Go to one of her concerts and witness her cult. Her fans worship her like a peasant Madonna, laying little gifts at her feet -- a couple of burning votive lights for Candles in the Rain, a box of animal crackers for the song of that title, skimpy bunches of flowers with the florist's paper still around the stalks. A massive Nadelman statue sprung to life, she sits in a wooden chair thunking her guitar, stomping her foot, going red in the face and hollering those tunes like a juiced-up gypsy wailing a cante jondo.

Is she any good? The question is much too naive. It presupposes unambiguous values and a single scale of measurement which discriminating listeners simply won't buy. Years ago Melanie would have been hooted off every Amateur Night in the city, given the gong, the hook, the martyrdom of public humiliation. Her first hit, Beautiful People, set a new low for self-caricature. She sounded like a female Buddy Hackett with possible orthopaedic complications and post-LSD feeblemindedness. Yet the record cut a broad swath on airwaves crowded with masterpieces by the Beatles, the Doors and the Airplane. It showed that Melanie knew the hip word for schmaltz, that she was destined to pick up where Tiny Tim left off.

In this year of shrivelling standards, she suddenly loomed at the top of the chart by parlaying a gospel anthem, Lay It Down, with a homely evocation of Edith Piaf, Look What They Done to My Song, Ma! The result is an instant demand for her presence on every campus in the country. There the front-row kids cannibalise her with cameras and tape recorders, adore her in the best junior high fanmag manner, and vault nimbly onto the stage to gather round her like a human campfire that warms nice boys in beards and girls in blouses scented with patchouli.

Melanie's odd sexless appearance, her clompy mannerisms, her shy strangled speeches, her giggly girlie jokes, the absolute amateurism of her show make her the perfect entertainer for the more immature members of a generation that likes to see its heroes hung up, embarrassed and off-key. These kids can't stand professionalism because it makes them feel inferior. The spectacle of someone exercising triumphantly a hard-earned skill doesn't always inspire them with admiration. Yet these same kids are instinctive egalitarians, brought up to believe that they're just as good as the next fellow. So the logical resolution of the conflict is to adopt as hero the Schlemiel, the Ugly Duckling, the Supergoof -- all those types that distinguish themselves in ways that are not threatening or hard to match with personal identification.

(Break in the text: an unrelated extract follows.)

The supercell has 108 atoms. In 216 atoms the energy changed by +0.57 eV for the Mn-on-Ag antisite at −2 and +0.07 eV for the Ag interstitial at +1. Each kind was calculated on one site, from one start for each charge, except for the few that were started again, where the lowest corrected formation energy counts. Clusters and impurities are left out, so the commonest defect is only that among defects of single atoms. The crystal has covalent B–O bonds, so a defect of a whole bonded group, which wasn't tried, could be cheaper. The diagrams, the sets and the equilibrium lack the B vacancy at −2 and B-on-Ag antisite at −1, for which no run reached a usable energy. In 26 of the states that count the energy had nearly stopped falling, but a force of over 0.1 eV/Å was left. The B-on-Ag antisite has no usable state. The error bars cover the k-points, the charge correction and the unfinished relaxation, and leave out the cell's size, the functional and any lower minimum that no start found. The gap of 0.50 eV is that of r²SCAN+rVV10+U, against 2.02 eV in HSE06, and the free carriers and doping limits depend on it. Charges beyond those listed weren't tried. Semilocal DFT tends to bind holes on anions too weakly. Self-trapping wasn't tried. In so narrow a gap a defect's own level is hard to tell from a band's, so a state that was counted as the one may be the other. The filling of the shells with U wasn't controlled, so part of an energy's change with k may be a change of filling. Spin–orbit coupling is left out. The balance between an ion's charges, and so the levels and chemical potentials, depends on U. The ions' moments start parallel. A Hubbard term is added, with U − J = 1.6 eV on the d shell of Mn (fitted so that the shell has HSE06's moment), in the crystal and in every phase that holds that element.

The Mn-on-B antisite seemed to leave an electron in a band at 0, but a hole in a further run at +1, so it's probably at one of those, neither of which is counted, and cheaper than the state listed at −1; its levels and formation energy are therefore probably wrong.

### A later check

The B-on-Mn antisite at 0 has partly filled orbitals, one of which is a band's, so its carrier may be free rather than bound, and its concentration is doubtful.

Further known sources of error: the electrons' incomplete convergence.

The grand result for show business is a new archetype based on that spectacle familiar from kiddy shows, the circuses and kindergartens: the funny clown or the nice Mother Goose Lady gathers the children around her and tells stories, plays tricks and sings songs until all the boys and girls feel safe and happy. If this seems like a meager dispensation for the theater, where once the magical arts of song, dance, mime and comedy were practiced by men and women of consummate ability and lifelong dedication, you ought to bear in mind that wherever there is a tear in the fabric of quality a fad appears to patch it. Melanie is just such a crazy-quilt patch.